Answer these questions from the message on SortCache on a 32-bit OS.
1. Which files do sort caches use for fixed width types?
2. When do all of these files get memory-mapped in the prototype implementation?
3. From what do the increased CPU costs come?

Text segment —
◇ ◇ ◇ ◇

You are viewing a plain text version of this content. The canonical link for it is here.

Posted to dev@lucy.apache.org by Marvin Humphrey <ma...@rectangular.com> on 2010/01/30 19:11:22 UTC

SortCache on a 32-bit OS

Greets,

As discussed previously and prototyped in KinoSearch, sort caches consist of
either 2 or 3 "files" (actually, virtual files within the compound file).  

Variable width types:

    .ord
    .ix
    .dat

Fixed width types:

    .ord
    .dat

In the prototype implementation, all of these files get memory-mapped at
SortCache object construction time.  However, for very large indexes, this
poses a problem on 32-bit operating systems.

Multi-gigabyte indexes work fine on a 32-bit OS, provided that you actually
have enough RAM to keep the whole index RAM-resident in the system IO cache.
However, with enough sort fields and enough unique values, you can exceed
the 32-bit address space limitation under the current design.

To solve this problem, I think we ought to mmap the ords file only and use
sequential reads to recover values -- the same way we do with our lexicons.
The price will be slightly increased CPU costs under a couple of
circumstances:

  * Looking up sortable values at the close of each segment when matching.
  * Finding the ord of a term when preparing a range filter for each segment.

The increased CPU costs come from extra seeks, memory maps, and memory copies.
Right now for TextSortCache objects, we use ViewCharBufs and just assign
pointers within the memory mapped region.  We would have to change to real
CharBufs and perform memory copies, since the mapped region would no longer be
mapped for the life of the parent SortCache -- but that's more robust anyway.

◇ ◇ ◇ ◇

Material provided —

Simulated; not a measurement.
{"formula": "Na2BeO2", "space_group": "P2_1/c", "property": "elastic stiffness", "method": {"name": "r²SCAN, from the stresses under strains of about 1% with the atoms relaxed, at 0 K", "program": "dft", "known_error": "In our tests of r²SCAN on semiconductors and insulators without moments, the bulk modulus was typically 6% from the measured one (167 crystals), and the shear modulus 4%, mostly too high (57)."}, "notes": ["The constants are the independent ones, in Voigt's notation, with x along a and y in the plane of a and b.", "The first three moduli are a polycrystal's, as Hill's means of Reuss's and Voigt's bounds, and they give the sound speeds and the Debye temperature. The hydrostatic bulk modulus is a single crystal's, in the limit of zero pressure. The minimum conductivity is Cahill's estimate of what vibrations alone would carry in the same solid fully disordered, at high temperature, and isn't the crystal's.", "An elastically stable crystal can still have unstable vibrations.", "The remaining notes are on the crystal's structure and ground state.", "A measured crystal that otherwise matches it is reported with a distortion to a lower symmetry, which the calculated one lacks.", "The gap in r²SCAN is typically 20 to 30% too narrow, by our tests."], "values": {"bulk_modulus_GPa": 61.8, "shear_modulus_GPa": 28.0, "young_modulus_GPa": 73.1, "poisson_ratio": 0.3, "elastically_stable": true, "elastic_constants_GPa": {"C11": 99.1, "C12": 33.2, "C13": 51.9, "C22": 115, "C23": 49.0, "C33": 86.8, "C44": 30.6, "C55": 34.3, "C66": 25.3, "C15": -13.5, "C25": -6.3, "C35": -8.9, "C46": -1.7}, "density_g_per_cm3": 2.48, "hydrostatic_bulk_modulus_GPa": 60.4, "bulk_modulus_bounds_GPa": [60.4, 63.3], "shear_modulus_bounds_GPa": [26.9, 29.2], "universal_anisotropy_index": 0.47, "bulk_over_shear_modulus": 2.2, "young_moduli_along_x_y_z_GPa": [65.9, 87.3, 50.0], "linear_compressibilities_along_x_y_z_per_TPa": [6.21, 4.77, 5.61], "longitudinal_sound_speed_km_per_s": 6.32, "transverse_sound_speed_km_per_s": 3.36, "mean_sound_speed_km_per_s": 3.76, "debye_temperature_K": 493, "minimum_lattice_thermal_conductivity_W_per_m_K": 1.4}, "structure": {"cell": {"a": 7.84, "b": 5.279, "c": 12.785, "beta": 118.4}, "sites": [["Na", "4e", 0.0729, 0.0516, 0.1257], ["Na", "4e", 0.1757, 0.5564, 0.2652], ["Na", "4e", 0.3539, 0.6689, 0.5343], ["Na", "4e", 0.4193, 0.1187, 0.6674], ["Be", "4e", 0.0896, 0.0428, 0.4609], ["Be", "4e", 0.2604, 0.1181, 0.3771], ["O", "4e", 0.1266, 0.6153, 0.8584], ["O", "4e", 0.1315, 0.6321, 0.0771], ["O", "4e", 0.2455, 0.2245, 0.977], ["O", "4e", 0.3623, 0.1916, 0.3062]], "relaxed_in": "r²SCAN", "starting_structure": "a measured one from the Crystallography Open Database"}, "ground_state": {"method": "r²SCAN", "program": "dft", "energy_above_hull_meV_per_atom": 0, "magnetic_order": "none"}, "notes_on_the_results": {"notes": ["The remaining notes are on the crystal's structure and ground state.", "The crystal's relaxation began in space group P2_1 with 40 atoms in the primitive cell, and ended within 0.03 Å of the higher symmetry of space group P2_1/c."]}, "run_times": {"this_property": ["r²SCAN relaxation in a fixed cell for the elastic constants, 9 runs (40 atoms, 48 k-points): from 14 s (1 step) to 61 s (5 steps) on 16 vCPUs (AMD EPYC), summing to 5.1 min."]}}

◇ ◇ ◇ ◇

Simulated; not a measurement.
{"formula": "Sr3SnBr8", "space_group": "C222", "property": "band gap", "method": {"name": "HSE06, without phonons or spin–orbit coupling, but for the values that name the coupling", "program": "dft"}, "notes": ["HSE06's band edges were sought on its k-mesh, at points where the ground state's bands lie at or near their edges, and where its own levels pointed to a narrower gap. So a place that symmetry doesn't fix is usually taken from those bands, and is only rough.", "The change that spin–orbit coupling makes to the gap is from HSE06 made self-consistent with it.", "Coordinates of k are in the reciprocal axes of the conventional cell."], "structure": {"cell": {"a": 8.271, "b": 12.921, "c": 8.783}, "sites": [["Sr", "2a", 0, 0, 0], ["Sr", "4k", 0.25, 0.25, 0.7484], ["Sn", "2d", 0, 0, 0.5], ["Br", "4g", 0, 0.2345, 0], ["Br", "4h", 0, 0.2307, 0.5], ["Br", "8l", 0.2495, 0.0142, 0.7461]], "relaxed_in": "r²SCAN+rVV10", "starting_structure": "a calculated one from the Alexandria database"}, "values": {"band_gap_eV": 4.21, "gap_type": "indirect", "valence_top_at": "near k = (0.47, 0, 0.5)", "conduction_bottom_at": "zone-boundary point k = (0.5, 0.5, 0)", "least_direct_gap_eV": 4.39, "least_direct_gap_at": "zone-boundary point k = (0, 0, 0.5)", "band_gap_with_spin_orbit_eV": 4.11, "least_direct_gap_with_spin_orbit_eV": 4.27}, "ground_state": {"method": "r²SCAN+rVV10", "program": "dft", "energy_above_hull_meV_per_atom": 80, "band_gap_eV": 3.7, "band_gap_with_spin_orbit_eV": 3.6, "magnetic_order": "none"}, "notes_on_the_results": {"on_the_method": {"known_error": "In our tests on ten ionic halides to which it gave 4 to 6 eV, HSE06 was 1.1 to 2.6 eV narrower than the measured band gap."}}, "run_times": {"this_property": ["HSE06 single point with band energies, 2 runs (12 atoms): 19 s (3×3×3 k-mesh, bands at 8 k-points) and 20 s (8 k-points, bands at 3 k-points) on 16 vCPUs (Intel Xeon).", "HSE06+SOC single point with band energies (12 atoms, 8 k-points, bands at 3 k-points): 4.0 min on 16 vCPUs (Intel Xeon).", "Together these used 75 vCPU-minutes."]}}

◇ ◇ ◇ ◇

Answer —
1. .ord and .dat
2. At SortCache object construction time
3. Extra seeks, memory maps, and memory copies